WASHINGTON (AP) — House Speaker Nancy Pelosi has introduced a new concept into the debate over President Donald Trump’s actions: “self-impeaching.”

As Trump all but goads Democrats into impeachment proceedings, viewing the showdown as potentially valuable for his 2020 re-election campaign, Democrats are trying to show restraint. Their investigations are both intensifying but also moving slowly as Democrats dig into the special counsel’s Trump-Russia report and examine Trump’s finances and governance.

The more they push, the more Trump resists, the president making what Pelosi says is his own case for impeachment with his stonewalling of Congress.

“The president is self-impeaching,” she told her colleagues last week during a private caucus meeting, echoing comments she also aired in public. “He’s putting out the case against himself. Obstruction, obstruction, obstruction.”

There is no actual process for self-impeachment. It’s a thought bubble more than a legal term. A pure Pelosi-ism, one that an aide says she coined herself. But as a device, it’s a way for Pelosi to frame the often complicated idea of the White House refusing to engage with Congress in the traditional process of checks and balances.

“Sometimes people act as if it’s impeachment or nothing,” Pelosi told reporters. “No, it’s not that. It’s a path that is producing results and gathering information.”

In the aftermath of special counsel Robert Mueller’s investigation, the slow drip of congressional oversight also serves a dual purpose politically. It allows Democrats to keep impeachment proceedings at bay, despite calls to push ahead by the liberal flank, while stoking questions about Trump going into the 2020 presidential election.

They note the Watergate investigation dragged on two years before the House Judiciary Committee opened impeachment proceedings against President Richard Nixon. By the time articles of impeachment were drawn up, the third entry was Nixon’s obstruction of Congress.

So far, House committees have issued multiple subpoenas for executive branch information, including for an unredacted version of the Mueller report and some million of pages of underlying evidence; for testimony and documents from former White House counsel Don McGahn; for information on Trump’s business dealings; and for Trump’s tax returns.
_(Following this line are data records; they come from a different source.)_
First-principles data

Th₂IrCl₂ [No. 164], compare: mixture by BEEF-vdW → DFT formation energy E_form (BEEF-vdW) -1.614 eV per atom, BEEF-vdW ensemble spread in E_form 0.208 eV per atom, ensemble spread of the energy of decomposition into competing phases 41 meV per atom, ensemble probability of stability against decomposition into its competing phases 71 %
NaCaAl₄ [No. 216], compare: mixture by BEEF-vdW → DFT formation energy E_form (BEEF-vdW) -0.111 eV per atom, BEEF-vdW ensemble spread in E_form 0.123 eV per atom, ensemble spread of the energy of decomposition into competing phases 78 meV per atom, ensemble probability of stability against decomposition into its competing phases 25 %
La₄CNTeCl₃ [No. 160], compare: mixture by BEEF-vdW → DFT formation energy E_form (BEEF-vdW) -1.489 eV per atom, BEEF-vdW ensemble spread in E_form 0.157 eV per atom, ensemble spread of the energy of decomposition into competing phases 28 meV per atom, ensemble probability of stability against decomposition into its competing phases 0.0 %
Dy₂RhAg [No. 225], compare: mixture by BEEF-vdW → DFT formation energy E_form (BEEF-vdW) -0.589 eV per atom, BEEF-vdW ensemble spread in E_form 0.110 eV per atom, ensemble spread of the energy of decomposition into competing phases 8 meV per atom, ensemble probability of stability against decomposition into its competing phases 0.0 %
Nb2CuC [P63/mmc], compare: mixture by BEEF-vdW → DFT formation energy E_form (BEEF-vdW) -0.207 eV per atom, BEEF-vdW ensemble spread in E_form 0.118 eV per atom, ensemble spread of the energy of decomposition into competing phases 23 meV per atom, ensemble probability of stability against decomposition into its competing phases 0.0 %
Cu₂ZnB₂S₅ [No. 1], compare: mixture by BEEF-vdW → DFT formation energy E_form (BEEF-vdW) -0.401 eV per atom, BEEF-vdW ensemble spread in E_form 0.097 eV per atom, ensemble spread of the energy of decomposition into competing phases 5 meV per atom, ensemble probability of stability against decomposition into its competing phases 0.0 %
CrV2O7 [P-1], compare: mixture by BEEF-vdW (remark: relaxed again into space group R-3) → DFT formation energy E_form (BEEF-vdW) -2.171 eV per atom, BEEF-vdW ensemble spread in E_form 0.230 eV per atom, ensemble spread of the energy of decomposition into competing phases 17 meV per atom, ensemble probability of stability against decomposition into its competing phases 11 %
LiAlH₄ [No. 14], compare: mixture by BEEF-vdW → DFT formation energy E_form (BEEF-vdW) -0.164 eV per atom, BEEF-vdW ensemble spread in E_form 0.160 eV per atom, reaction energy for formation from competing phases with the BEEF-vdW functional -6 meV per atom, ensemble spread of the energy of decomposition into competing phases 4 meV per atom, ensemble probability of stability against decomposition into its competing phases 92 % [observed: LiAlH4 (monoclinic, P21/c): formation enthalpy = -117 kJ/mol (298.15 K)]
BaSiO₂Cl₂ [No. 194], compare: mixture by BEEF-vdW (remark: relaxed again to a c axis 7% longer than its try's) → DFT formation energy E_form (BEEF-vdW) -2.756 eV per atom, BEEF-vdW ensemble spread in E_form 0.204 eV per atom, ensemble spread of the energy of decomposition into competing phases 15 meV per atom, ensemble probability of stability against decomposition into its competing phases 1 %
MoPt₃ [No. 59], compare: mixture by BEEF-vdW → DFT formation energy E_form (BEEF-vdW) -0.257 eV per atom, BEEF-vdW ensemble spread in E_form 0.088 eV per atom, ensemble spread of the energy of decomposition into competing phases 6 meV per atom, ensemble probability of stability against decomposition into its competing phases 0.0 %
Be₁₀Al₂C₅N₂ [No. 160], compare: mixture by BEEF-vdW → DFT formation energy E_form (BEEF-vdW) -0.417 eV per atom, BEEF-vdW ensemble spread in E_form 0.214 eV per atom, ensemble spread of the energy of decomposition into competing phases 9 meV per atom, ensemble probability of stability against decomposition into its competing phases 0.0 %
NaSeO₃ [No. 11], compare: mixture by BEEF-vdW (remark: relaxed again to a volume 8% larger than its try's) → DFT formation energy E_form (BEEF-vdW) -1.119 eV per atom, BEEF-vdW ensemble spread in E_form 0.117 eV per atom, ensemble spread of the energy of decomposition into competing phases 14 meV per atom, ensemble probability of stability against decomposition into its competing phases 0.0 %
LiBe₅H₁₁ [No. 20], compare: mixture by BEEF-vdW → DFT formation energy E_form (BEEF-vdW) -0.090 eV per atom, BEEF-vdW ensemble spread in E_form 0.167 eV per atom, ensemble spread of the energy of decomposition into competing phases 3 meV per atom, ensemble probability of stability against decomposition into its competing phases 0.0 %
Ba2Nb3O9 [P4/mmm], compare: mixture by BEEF-vdW → DFT formation energy E_form (BEEF-vdW) -2.850 eV per atom, BEEF-vdW ensemble spread in E_form 0.286 eV per atom, ensemble spread of the energy of decomposition into competing phases 9 meV per atom, ensemble probability of stability against decomposition into its competing phases 0.0 %
LiLaSiO₄ [No. 82], compare: mixture by BEEF-vdW → DFT formation energy E_form (BEEF-vdW) -2.983 eV per atom, BEEF-vdW ensemble spread in E_form 0.255 eV per atom, ensemble spread of the energy of decomposition into competing phases 13 meV per atom, ensemble probability of stability against decomposition into its competing phases 0.0 %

Calculated properties

Within r2SCAN meta-GGA, the (10-11) surface of Ta6Fe7 in R-3m (12.3 Å film) is found to have a nearest-neighbor distance averaged over all atoms of 2.563 Å, a vertical distance between the film's topmost and bottommost nuclei of 11.91 Å and a minimum nearest-neighbour distance of 2.372 Å.

Zn2HgCdTe4 in Pm was studied in DFT (PBEsol), where its VRH shear modulus G equals 17.50 GPa, its E_VRH equals 46.44 GPa, its Poisson's ratio from the Hill-averaged bulk and shear moduli equals 0.327, its longitudinal sound velocity vl (polycrystalline) equals 3.268 km s⁻¹, its polycrystalline shear wave velocity equals 1.657 km s⁻¹ and its elastic-constant Debye temperature TD equals 175.9 K.

Within MACE-MPA-0 (machine-learned potential), neutral antisite As on the Sb sublattice (As_{Sb}) in Ga3InAs2Sb2 in Cmm2 (32 atoms per supercell, pure elements as reference) is found to have a ΔEf of -0.29 eV.

A (110) film of AuMgSr2 (slab thickness of about 8 Å, indexed in the ordered cell, Au atoms nearest the surface replaced with Cu) was studied in HSE06 hybrid DFT, where its work function φ equals 2.55 eV.

The (001) surface of CrPd4 in I4/m (5.8 Å film) was studied in HSE06 hybrid DFT (remark: not the ground state), where its net magnetic moment μ equals 0.73 μ_B/atom.

Within mBEEF, Ag-site Cd (Cd_{Ag}) (11-fold site) in Al4Ag6Y in P-6m2 (1/18 substitution) is found to have a density of electronic states g(E) within roughly 0.4 eV on either side of the Fermi level of 0.294 states/eV per atom.

Ga4TeSe2S in P3m1 was studied in PBE0, where its computed largest gap near EF equals 2.185 eV and its computed energy of the lowest unoccupied state relative to the highest occupied state equals 2.185 eV.

A neutral Au vacancy defect (v_{Au}) (next to 3 Au and 11 Nb) in Au3Nb13 in Amm2 (supercell of 32 atoms, under niobium-rich conditions) was studied in DFT (PBEsol), where its ΔEf equals 2.35 eV.

Ni5V in C2/m was studied in SevenNet-0 (machine-learned potential), where its bulk modulus K equals 184 GPa.

Within r2SCAN meta-GGA, CrTi2N3 in C2/m is found to have a ΔHf of -1.55 eV per atom.

Within r2SCAN meta-GGA, the (001) surface of Sn2AuSr in Cmcm (7.0 Å slab) is found to have a work function φ of 3.85 eV.

Neutral antisite Te on the Pb sublattice (Te_{Pb}) (site 5 of 6) in Cd2Pb6SeTe7 in Pm (32 atoms per supercell, pure elements as reference) was studied in DFT-LDA (remark: doubtful: it includes the strain energy of another functional's geometry), where its ΔEf equals 1.15 eV.

The (10-10) surface of LaRhIn in P-62m (19.6 Å film) was studied in r2SCAN meta-GGA, where its nearest-neighbor distance averaged over all atoms equals 2.879 Å, its vertical distance between the film's topmost and bottommost nuclei equals 18.34 Å and its minimum nearest-neighbour distance equals 2.740 Å.

The (001) surface of AlBiO3 in Pcca (14.7 Å slab) was studied in HSE06 hybrid DFT, where its E_vac − E_CBM equals 3.20 eV.

Within HSE12s, the (110) surface of Zr2Hf3CN4 in I4/mmm (4.5 Å slab) is found to have a density of electronic states g(E) within roughly 0.2 eV on either side of the Fermi level of 0.403 states/eV per atom.

The (100) surface of ZnPtHf in Cmcm (8.6 Å slab) was studied in r2SCAN meta-GGA, where its nearest-neighbor distance averaged over all atoms equals 2.644 Å, its vertical distance between the film's topmost and bottommost nuclei equals 6.600 Å and its minimum nearest-neighbour distance equals 2.618 Å.

A sheet of Hf3TiSe8 in R-3m (1 layer) was studied in HSEsol, where its computed bandgap equals 0.81 eV.

GaAgFr2F6 in Fm-3m was studied in r²SCAN+rVV10, where its computed largest gap near EF equals 3.284 eV and its computed energy of the lowest unoccupied state relative to the highest occupied state equals 3.284 eV.

The (101) surface of Nb5CrMn4 in P4/mmm (11.9 Å film) was studied in HSEsol (remark: doubtful: it includes the strain energy of another functional's geometry), where its surface energy σ equals 1.95 J m⁻².

Within r²SCAN+rVV10, ZnCu14Mn in Amm2 is found to have a density of electronic states g(E) within roughly 0.4 eV on either side of the Fermi level of 0.333 states/eV per atom, a spin polarisation of the electronic states near the Fermi level of -14.52 % and a largest on-site spin moment of 3.973 μ_B.

Within HSE06 hybrid DFT, In-site Na (Na_{In}) in InTi2N MAX phase (1/8 substitution) is found to have a density of electronic states g(E) within roughly 0.4 eV on either side of the Fermi level of 0.403 states/eV per atom.

Within PET-MAD-S 1.6 (machine-learned potential), Ga3InP4 in Pm-3m is found to have a ΔHf of 0.00 eV per atom.

Within r2SCAN meta-GGA, a neutral Y vacancy defect (v_{Y}) in ScY2As2 in P4/mbm (30-atom simulation cell) is found to have a mean outward relaxation of the nearest neighbours around the defect of -0.049 Å and a largest host-atom relaxation distance of 0.353 Å.

Within DFT (PBEsol), the (100) surface of Sc2YN3 in Pmmn (9.7 Å slab) is found to have an E_vac − E_CBM of 2.60 eV.

The (110) surface of AuRu2Y3 in P4/mmm (7.2 Å slab) was studied in SevenNet-l3i5 (machine-learned potential), where its surface energy σ equals 0.91 J m⁻².

Ga-site Co (Co_{Ga}) in gallium(III) sulfide (Ga2S3) in I4_1md (1/16 substitution) was studied in r²SCAN+rVV10, where its net spin magnetisation per cell equals 4 μ_B and its largest on-site spin moment equals 2.577 μ_B.

Within HSE06 hybrid DFT, Sn2Ag3Ni3 in R-3m is found to have a density of electronic states g(E) within roughly 0.2 eV on either side of the Fermi level of 0.302 states/eV per atom.

CuSnO2 in P4mm was studied in rev-vdW-DF2, where its atomic volume equals 15.9 Å^3/atom.

Within DFT (PBEsol), InAlScYN4 in P2/m is found to have a hole effective mass mh* harmonically averaged over directions of 0.813 mₑ, a VRH shear modulus G of 111.6 GPa, an E_VRH of 281.7 GPa, a highest zone-center phonon frequency of the computed cell of 623.5 1/cm, a mixing enthalpy with respect to P2/m YSc2InN4 and P2/m YAl2InN4 of 11.79 meV atom⁻¹ and a Poisson's ratio from the Hill-averaged bulk and shear moduli of 0.262.

Within rVV10, P substituting for S in KN2O2SF5 in P21/m (1 in 4) is found to have a net spin magnetisation per cell of 1 μ_B and a largest on-site spin moment of 0.216 μ_B.

The (010) surface of Sc2Cr2CSi2 in C2/m (8.6 Å film) was studied in HSE06 hybrid DFT (remark: doubtful: it includes the strain energy of another functional's geometry), where its surface energy σ equals 2.39 J m⁻².

Within optB88-vdW, Ca-site Sc (Sc_{Ca}) in 6R-calcium disilicide (1/8 substitution) (remark: doubtful: it includes the strain energy of another functional's geometry) is found to have a substitutional energy of 0.47 eV.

“My Democratic colleagues seem to be publicly working through the five stages of grief,” Senate Majority Leader Mitch McConnell mused in a floor speech. As McConnell declared “case closed,” he noted the final stage of grief is acceptance.

Except Mueller’s 448-page report left Congress with questions. While the special counsel found no evidence the Trump campaign colluded with Russia to swing the 2016 election, Mueller did not render a decision on whether the president obstructed justice. “It also does not exonerate him,” the report says.

At least one Republican, Sen. Richard Burr of North Carolina, chairman of the Senate Intelligence Committee, appears to have questions, too. His committee issued a subpoena for testimony from one of the president’s sons, Donald Trump Jr. The move sparked blowback among allies of the White House and divided Senate Republicans into two camps: those who backed his oversight role and those who panned it.